Author: Andrea Chesman
Publisher: Storey Publishing, LLC (2007)
Chesman even manages to address the most basic of cooking methods in Harvest, along with “Master Recipes” for gratinée, roasted, sautéed, grilled, stir-fried, tempura and various noodle applications for the vegetables to follow. For the tail end of the growing year, when gardeners are most often beset by too much of a bounty, a handy guide to “Preserving the Harvest” (p. 473) includes pointers on drying, canning, freezing and cold-storing. All the recipes are enclosed at the end of the book in a vast index, along with a resource guide and supplier list. I only wish that an index of the types of recipes was also included in Harvest’s pages, as it would make it that much easier to embrace the seasonal wealth.

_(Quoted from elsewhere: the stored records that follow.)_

Crystal & Symmetry & Case & Functional & Result \\
\hline
Rh3Ru & P-6m2 & - & r2SCAN meta-GGA & calculated band-gap energy 0.00 eV \\
AlInLi2Se4 & I-4 & - & DFT (PBEsol) & bulk modulus 36 GPa \\
ordered Mg0.2Zn0.8Se & I-4m2 & - & DFT-LDA & V/N 22.4 Å^3/atom \\
Pd5TlAs & P4/mmm & at the lattice parameters of CdPd5As & DFT (PBEsol) & min. optical phonon freq. at Γ (imag. as negative) 88.55 cm⁻¹ \\
ZrGeC2 & P3m1 & - & RPA@r²SCAN & formation energy per atom 0.18 eV/atom \\
Hg2Cd2Se3Te & Pm & - & vdW-DF2 & calculated band-gap energy 0.00 eV \\
In2Ir & C2/m & (001)-plane biaxial strain: +3% & r2SCAN meta-GGA & lattice parameter along the a axis 9.887 Å; lattice constant b 3.944 Å; lattice parameter c 7.368 Å; crystal density 11.28 g/cm³; mean distance to the closest neighbouring atom 2.729 Å; shortest bond length from In to its first coordination sphere 2.741 Å \\
Ta2Nb2AsP3 & Pmm2 & - & PET-OMat-S (machine-learned potential) & formation energy per atom -0.86 eV/atom \\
First-principles data

| Compound | Space group | System | Functional | Remark | Result | expt. |
|---|---|---|---|---|---|---|
| Ge | Ia-3 | - | GFN1-xTB (tight binding) | - | DOS within ~0.2 eV of E_F 0.168 states/eV per atom; Voigt–Reuss–Hill shear modulus 33.68 GPa; E_Hill 85.77 GPa; relative energy ΔE vs. the lonsdaleite-type polymorph 129.8 meV/atom; Poisson's ratio from the Hill-averaged bulk and shear moduli 0.273; Vickers hardness (empirical model) 5.086 GPa | Ge (Fd-3m): shear modulus 54.8 GPa, Young's modulus 130 GPa, microindentation hardness 7.644 GPa; Ge (diamond, Fd-3m): Poisson's ratio 0.27 (300 K) |
| 1T-TiSe2 | P-3m1 | at a pressure of 4 GPa | LDA (VWN) | - | DOS within ~0.2 eV of E_F 0.332 states/eV per atom; Fermi velocity averaged over the Fermi surface 4.658 10⁵ m/s | - |
| NiTeSe | P3m1 | - | PBE | - | DOS within ~0.2 eV of E_F 0.514 states/eV per atom; Fermi velocity averaged over the Fermi surface 5.024 10⁵ m/s | - |
| RuAl | P2_13 | - | r2SCAN | - | DOS within ~0.2 eV of E_F 0.701 states/eV per atom | - |
| Mo2RuCo | P4/mmm | - | r2SCAN | - | DOS within ~0.2 eV of E_F 0.890 states/eV per atom; Fermi velocity averaged over the Fermi surface 4.837 10⁵ m/s; Voigt–Reuss–Hill shear modulus 123.6 GPa; E_Hill 323.9 GPa; elastic stiffness coefficient c11 519.5 GPa; elastic stiffness coefficient c12 106.8 GPa | - |
| L11 PtCu | R-3m | - | MS2 | - | DOS within ~0.2 eV of E_F 0.453 states/eV per atom; Fermi velocity averaged over the Fermi surface 7.087 10⁵ m/s | - |
| PtSi | P2_13 | - | r2SCAN | - | DOS within ~0.2 eV of E_F 0.213 states/eV per atom | - |
| ZrMoS4 | P-6m2 | - | LDA (VWN) | doubtful | DOS within ~0.2 eV of E_F 0.190 states/eV per atom | - |
| VSnSe4 | - | two-dimensional crystal | vdW-DF-cx | - | DOS within ~0.2 eV of E_F 0.467 states/eV per atom | - |
| Pb5Si2C3 | Cm | - | LAK | doubtful | DOS within ~0.2 eV of E_F 0.315 states/eV per atom | - |
| Pb2TiMnO6 | P4/mmm | -0.8% [110] uniaxial strain | LDA | - | DOS within ~0.2 eV of E_F 0.156 states/eV per atom; spin polarization near E_F 82.72 %; maximum atom-resolved spin moment 2.540 Bohr magnetons; ΔE vs. the undeformed cell 0.656 meV/atom; axial stress under uniaxial loading (tensile positive) -2.175 GPa | - |
| TaWMo2 | P2/m | - | revPBE | - | DOS within ~0.2 eV of E_F 0.415 states/eV per atom; Fermi velocity averaged over the Fermi surface 7.254 10⁵ m/s | - |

Compound; Symmetry; Functional; Formation energy from the elements [eV/atom]
Zn2RuZr; P4/mmm; r²SCAN+SOC; -0.28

- orthorhombic Y2Au3Ga4Al (space group C222, #21), Zn_Ga center (site 3 of 3), 1/12 substitution: SevenNet-0 (machine-learned potential) substitution energy E_sub 0.11 eV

Formula  Space group  Functional  Result
Sr4Zn6F19  I23  r²SCAN  mean phonon frequency 214 cm-1; Debye temperature of the mean phonon frequency 410 K; widest phonon gap 0 cm-1; zero point energy 39.7 meV/atom; isochoric specific heat at 298 K 0.592 J/(g K)
LiSr3NbO6  R-3c  r²SCAN  mean phonon frequency (Li) 242 cm-1; mean phonon frequency (Sr) 145 cm-1; mean phonon frequency (Nb) 248 cm-1; mean phonon frequency (O) 364 cm-1
MnSe2O5  C2/c  r2SCAN+U  mean phonon frequency (Mn) 180 cm-1; mean phonon frequency (Se) 245 cm-1; mean phonon frequency (O) 405 cm-1
TiCuLa₂S₅  No. 36  r²SCAN  mean phonon frequency (La) 110 cm-1; mean phonon frequency (Cu) 132 cm-1; mean phonon frequency (Ti) 195 cm-1; mean phonon frequency (S) 240 cm-1
rubidium orthophosphate (Rb₃PO₄)  No. 62  r²SCAN  mean phonon frequency (Rb) 88 cm-1; mean phonon frequency (P) 620 cm-1; mean phonon frequency (O) 444 cm-1
lanthanum yttriate (LaYO₃)  No. 73  r²SCAN  mean phonon frequency (La) 143 cm-1; mean phonon frequency (Y) 189 cm-1; mean phonon frequency (O) 361 cm-1
B20 RuGe  No. 198  r²SCAN  mean phonon frequency (Ru) 189 cm-1; mean phonon frequency (Ge) 197 cm-1
CaSnO3  Cmcm  r²SCAN  mean phonon frequency (Ca) 223 cm-1; mean phonon frequency (Sn) 212 cm-1; mean phonon frequency (O) 430 cm-1
RbZn2(BO3)Br2  R32  r²SCAN  mean phonon frequency (Rb) 70 cm-1; mean phonon frequency (Zn) 184 cm-1; mean phonon frequency (B) 901 cm-1; mean phonon frequency (O) 510 cm-1; mean phonon frequency (Br) 86 cm-1
CdCuAgGeSe₄  No. 82  r2SCAN+rVV10  mean phonon frequency (Ag) 78 cm-1; mean phonon frequency (Cu) 123 cm-1; mean phonon frequency (Cd) 92 cm-1; mean phonon frequency (Ge) 192 cm-1; mean phonon frequency (Se) 153 cm-1
Cd₂OSe  No. 122  r²SCAN  mean phonon frequency (Cd) 107 cm-1; mean phonon frequency (O) 382 cm-1; mean phonon frequency (Se) 145 cm-1
GdBaO₂  No. 166  r²SCAN  mean phonon frequency 216 cm-1; Debye temperature of the mean phonon frequency 415 K; widest phonon gap 67 cm-1; zero point energy 40.2 meV/atom; isochoric specific heat at 298 K 0.274 J/(g K)
beta1-NiZn  P4/mmm  r²SCAN  mean phonon frequency (Ni) 185 cm-1; mean phonon frequency (Zn) 182 cm-1
SrBaAs₄  No. 6  r2SCAN+rVV10  mean phonon frequency (Ba) 93 cm-1; mean phonon frequency (Sr) 116 cm-1; mean phonon frequency (As) 139 cm-1
Ba₆TeSe₅  No. 12  r2SCAN+rVV10  mean phonon frequency (Ba) 86 cm-1; mean phonon frequency (Te) 91 cm-1; mean phonon frequency (Se) 107 cm-1
RbSmSe2  R-3m  r2SCAN+rVV10  mean phonon frequency (Rb) 82 cm-1; mean phonon frequency (Sm) 105 cm-1; mean phonon frequency (Se) 129 cm-1
zinc gallium oxide (ZnGa₂O₄)  No. 74  r²SCAN  mean phonon frequency (Zn) 197 cm-1; mean phonon frequency (Ga) 239 cm-1; mean phonon frequency (O) 469 cm-1
InAuSr  No. 62  r²SCAN  mean phonon frequency (Sr) 104 cm-1; mean phonon frequency (Au) 67 cm-1; mean phonon frequency (In) 100 cm-1
SnNaN  No. 186  r2SCAN+rVV10  mean phonon frequency (Na) 185 cm-1; mean phonon frequency (Sn) 147 cm-1; mean phonon frequency (N) 445 cm-1
27R-SiC  R3m  r²SCAN  mean phonon frequency (Si) 469 cm-1; mean phonon frequency (C) 735 cm-1
Hf₅Sc₃N₈  No. 166  r²SCAN  mean phonon frequency (Sc) 270 cm-1; mean phonon frequency (Hf) 146 cm-1; mean phonon frequency (N) 499 cm-1
bowieite (dirhodium trisulfide)  -  r²SCAN  mean phonon frequency (Rh) 194 cm-1; mean phonon frequency (S) 329 cm-1
CaMo6S8  R-3  r²SCAN  mean phonon frequency (Ca) 104 cm-1; mean phonon frequency (Mo) 208 cm-1; mean phonon frequency (S) 265 cm-1
spinel magnesium ferrite  -  r2SCAN+U  mean phonon frequency (Mg) 340 cm-1; mean phonon frequency (Fe) 247 cm-1; mean phonon frequency (O) 441 cm-1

hybrid DFT (HSE06) predicts that Sc2SiSe (R-3m) (remark: doubtful: it includes the strain energy of another functional's geometry) has an E_form of -1.32 eV per atom.
r²SCAN-L gives Ag3Sb (Pmmn) an E_form of 0.05 eV per atom. In experiments on it, the formation enthalpy is 0.841 kJ/mol (extrapolated from 350–500 K, at 298 K, by a solid-state galvanic cell).
vdW-DF3-opt1 predicts that L10 IrNb has an E_form of -0.54 eV per atom.
hybrid DFT (HSE06) gives ZnInNb4C2 (P-6m2) (remark: doubtful: it includes the strain energy of another functional's geometry) an E_form of -0.54 eV per atom.
rVV10 gives InClBr2 (Cm) an E_form of -1.16 eV per atom.
MS1 gives La2Au4Zn2GaSn (C222) an E_form of -0.73 eV per atom.
DFT (PBEsol) gives AlPtW6 (Pm-3) an E_form of -0.07 eV per atom.
r²SCAN+D4 predicts that CuLaBaO4 (I4mm) has an E_form of -2.45 eV per atom.
vdW-DF2 predicts that Zn2SnO4 (zinc orthostannate) (Pbam) has an E_form of -1.70 eV per atom.
PET-MAD-S 1.6 (machine-learned potential) gives stannite-type SnHgCu2Se4 an E_form of -0.33 eV per atom.
PET-OMat-S+D3(BJ) (machine-learned potential) predicts that BeZnS2 (P-4m2) has an E_form of -0.98 eV per atom.
hybrid DFT (HSE06) gives PbSn3Ge4Si4 (P1) an E_form of 0.13 eV per atom.
PET-MAD-S 1.6 (machine-learned potential) predicts that LuSeF (P63/mmc) has an E_form of -3.02 eV per atom.
DFT-LDA gives Hf3STe3Se2 (P1) an E_form of -1.15 eV per atom.
PET-OMat-S+D3(BJ) (machine-learned potential) predicts that Cs2Te (cesium telluride) (Pnma) has an E_form of -1.04 eV per atom. In experiments on it, the formation enthalpy is -363 kJ/mol (at 298.15 K, by solution calorimetry).
r²SCAN-L gives HfZr2C2 (R-3m) (remark: doubtful: it includes the strain energy of another functional's geometry) an E_form of -0.88 eV per atom.
SevenNet-l3i5 (machine-learned potential) gives Sn2Pb2CdTe5 (Imm2) an E_form of -0.34 eV per atom.
DFT (PBEsol) gives PtCo2Ti3Ge3 (R32) an E_form of -0.67 eV per atom.
DFT (r2SCAN) gives Ag2CdSiSeTe3 (Cm) an E_form of -0.27 eV per atom.
DFT-LDA gives SrRuIrSe6 (P312) an E_form of -0.50 eV per atom.
hybrid DFT (HSE06) gives AgSc3Lu2Se8 (R3m) an E_form of -1.77 eV per atom.
PET-OMat-S (machine-learned potential) predicts that Li2KAsBr6 (R-3) has an E_form of -1.28 eV per atom.
DFT (PBEsol) predicts that Zn3Ti4 (P6/mmm) has an E_form of -0.19 eV per atom.
hybrid DFT (HSE06) gives ordered Si0.125Ge0.875 (R3) (remark: doubtful: it includes the strain energy of another functional's geometry) an E_form of 0.18 eV per atom.
hybrid DFT (HSE06) predicts that InHf2S (R3m) (remark: doubtful: it includes the strain energy of another functional's geometry) has an E_form of -0.81 eV per atom.
DFT (PBEsol) gives CaLi2OS (P4/mmm) an E_form of -1.98 eV per atom.
TM gives Al2ZrSi (I4/mmm) an E_form of -0.53 eV per atom.
DFT (PBEsol) gives IrHf (P4/mmm) an E_form of -0.85 eV per atom. In experiments on IrHf (phase not stated), the formation enthalpy is -196.1 kJ/mol (crystal structure not reported).
BLYP gives CdCu2SiSeTe3 (Cm) (remark: doubtful: it includes the strain energy of another functional's geometry) an E_form of -0.23 eV per atom.
r²SCAN+SOC gives ScAcNa2Se4 (P2/m) (remark: doubtful: it includes the strain energy of another functional's geometry) an E_form of -1.87 eV per atom.
AM05 predicts that ZrCu2S3 (C2/m) (remark: doubtful: it includes the strain energy of another functional's geometry) has an E_form of -0.84 eV per atom.
MACE-MPA-0+D3(BJ) (machine-learned potential) gives ordered InGaTe0.5S2.5 (Cm) an E_form of -0.63 eV per atom.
{"formula": "Fe7Ni2(10-16) surface", "sg": "P-3m1, No. 164", "xc": "DFT (r2SCAN)", "workfunction [eV]": 4.20}
{"formula": "CoCuZr(211) surface", "sg": "Imma, No. 74", "xc": "DFT (r2SCAN)", "workfunction [eV]": 3.98}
Calculations on AlCd2AgTe4 (I-42m, No. 121) (biaxially strained by +1.5% in the (001) plane) with DFT (LDA) yield a strain energy Es of 1.954 meV atom⁻¹ and an average of the two in-plane principal stresses (tension taken as positive) of 0.701 GPa.
Calculations on Zn3Cd2S2Te3 (R3m, No. 160) (biaxially strained by +1.6% in the (0001) plane) with PET-OMat-S+D3(BJ) (machine-learned potential) yield a strain energy Es of 4.047 meV atom⁻¹ and an average of the two in-plane principal stresses (tension taken as positive) of 1.452 GPa.
With rVV10, we obtain for Bi2SrO4 (C2/m, No. 12) (biaxially strained by +0.75% in the (100) plane) a strain energy Es of 0.517 meV atom⁻¹ and an average of the two in-plane principal stresses (tension taken as positive) of 0.596 GPa.
Calculations on AuSiAs (R3m, No. 160) (+1.5% axial strain in the [11-20] direction) with DFT-PBEsol yield a strain energy Es of 1.414 meV atom⁻¹ and a σ (uniaxial, tension positive) of 1.346 GPa.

First-principles data

At the r2SCAN on r2SCAN+rVV10 geometries level, a surface Mo atom (bonded to 10 Mo, and to C of the adsorbate; level with the adsorbate-free surface's top heavy atom; one of 2 alike) beside the adsorbed product of the step GaMe3 → GaMe2* + Me* on pristine molybdenum (110) substrate (coverage 0.89 per nm²) (remark: the product may have lower forms) shows a ground-state Bader charge of Mo of 0.12 e and a net Bader charge of the core-ionized molybdenum atom, core-hole charge included of -0.31 e.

Computed values

crystal; space group; system; method; mean atomic volume [Å3/atom]; measured
trigonal GaBAsSb; P3m1; -; SevenNet-l3i5 (machine-learned potential); 19.8; -
ZrCd2; I4/mmm; -1.5% biaxial strain in the (001) plane; PET-OMAD-S (machine-learned potential); 20.1; -
monoclinic Cu7Ni; C2/m; ε_biax = -1.2% in the (001) plane; EAM (force field); 11.6; -
monoclinic Cu3HfO4; P2/m; at a pressure of 1.5 GPa; PET-OMat-S (machine-learned potential); 12.6; -
AlB5N6; P-62m; -; PET-OMAD-S+D3(BJ) (machine-learned potential); 9.2; -
KRbMn2F6; Fm-3m; -; DFT (PBE); 15.6; -
hexagonal VN (vanadium nitride); P63/mmc; initially P63/mmc; DFT (PBE); 8.7; VN (Fm-3m): volume = 8.82 Å³/atom (293 K, diffraction)
rhombohedral Mg2SeSO2; R3m; -; DFT (PBEsol); 15.0; -
tetragonal Al2ScLaO6; I-42m; at a pressure of 1.5 GPa; MACE-MPA-0 (machine-learned potential); 10.4; -
Ga3P2As; Imm2; +1.2% uniaxial strain along [001]; GFN1-xTB (tight binding); 23.0; -
monoclinic VTi2NbS8; P2/m; -; DFT (PBEsol); 17.7; -
InAlP2; P-4m2; -1% uniaxial strain along [001]; DFT (PBE); 23.6; -
cubic CaV2O6 (calcium metavanadate); Fm-3m; -; DFT (PBE); 11.7; -
tetragonal SnFeBaTe4; I-4; -; DFT (PBE); 38.3; -
CoAu2Cu; C2/m; at 12 GPa; CHGNet 0.3.0 (machine-learned potential); 14.2; -
InN; P-6m2; -; rev-vdW-DF2; 13.6; InN (P63mc): volume = 15.39 Å³/atom (diffraction)
Y2Sc4GaN7; R3m; -; DFT (PBE); 12.2; -
orthorhombic GaB3N2P2; Imm2; -; PET-OMat-S+D3(BJ) (machine-learned potential); 14.0; -
rhombohedral Al2Cu3S6; R3; -; SevenNet-l3i5 (machine-learned potential); 19.7; -
3R-gallium selenide; -; -; rev-vdW-DF2; 24.9; GaSe (P63/mmc): volume = 24.24 Å³/atom (diffraction)
cubic Sn3Y; -; -; DFT (r2SCAN); 25.9; -
orthorhombic ordered Ge0.625Si0.375; Amm2; at a pressure of 5 GPa; SevenNet-l3i5 (machine-learned potential); 21.1; -
rhombohedral CoFe3V5Sb4; R3m; -; DFT (PBE); 15.7; -
SnO2; P6322; -; DFT (PBE); 24.9; SnO2 (P42/mnm): volume = 11.91 Å³/atom (diffraction)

Q: What does PET-MAD-S 1.6 (machine-learned potential) give for F12 Ga1 Nb1 Rb4 (space group P-3m1, no. 164)?
A: The elastic constant C44 is 7.69 GPa.

Task: estimate the PBE result for Ga1 In2 N3 (space group P3m1, no. 156) (remark: doubtful).
Answer: elastic constant C44 52.80 GPa, Poisson's ratio (Hill average) 0.302, Vickers hardness (empirical estimate) 9.094 GPa, longitudinal speed of sound in a polycrystal 5.736 km/s, transverse speed of sound in a polycrystal 3.053 km/s and elastic Debye temperature 415.3 K

Q: What does PBE give for KLaSn2O6 (space group P4/mmm) (remark: doubtful)?
A: The hole mass (harmonic mean over directions) is 2.101 m_e.

Q: What does r2SCAN give for W2C (space group P-31m) (-1.2% biaxial strain in the (10-10) plane)?
A: The density of states within about 0.2 eV of the Fermi level is 0.538 states/eV per atom, the energy relative to the unstrained cell is 7.095 meV/atom and the mean in-plane stress, positive in tension is -7.546 GPa.

Task: estimate the r2SCAN result for Ag3In3Sn2 (space group Pmm2) (at 1 GPa).
Answer: lattice constant a 4.492 Å, lattice constant b 6.268 Å, lattice constant c 6.507 Å, density 8.207 g/cm³, mean distance to the nearest neighbour 2.898 Å and shortest distance from Ag to its first shell of neighbours 2.807 Å

Task: estimate the r2SCAN result for C1 O8 Si3 (space group P1, no. 1).
Answer: calculated smallest direct gap 6.657 eV

Task: estimate the MACE-MPA-0+D3(BJ) (machine-learned potential) result for Al1 N3 Sc1 Y1 (space group P3m1, no. 156).
Answer: elastic constant C44 126.9 GPa, Poisson's ratio (Hill average) 0.240, longitudinal speed of sound in a polycrystal 8.440 km/s, transverse speed of sound in a polycrystal 4.937 km/s and elastic Debye temperature 727.5 K

Q: What does HSE06 give for a sheet of FeBr2 (+2% biaxial strain in its plane) (remark: doubtful: this k-mesh is coarse for a metal)?
A: The work function is 5.4 eV.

Harvest is also a compilation of personal stories from Chesman and those she admires. Far from being a textbook, her non-recipe articles include a piece on “Plant a Row for the Hungry” (also called “Grow a Row, Give a Row”) (p. 280), the use of a home garden as a dating tool (p. 390) and a Massachusetts’s CSA as a produce source for both paying consumers and the local Food Bank (p. 74). For those who never gave gardens a second thought, these tales are inspiring, and for seasoned green thumbs will re-ignite the passion that started their hobby.
It shows in Serving Up the Harvest: Celebrating the Goodness of Fresh Vegetables that Andrea Chesman is undoubtedly a mistress of both garden and writing. Her thorough, creative and engaging exposure to the delights of gardening is more than welcome in a world with a struggling economy. Her equally varied and useful approach to choosing and enjoying the fruits of your land and labour is the gateway to a way of eating that any and everyone should embrace: more produce, more often, in any way possible.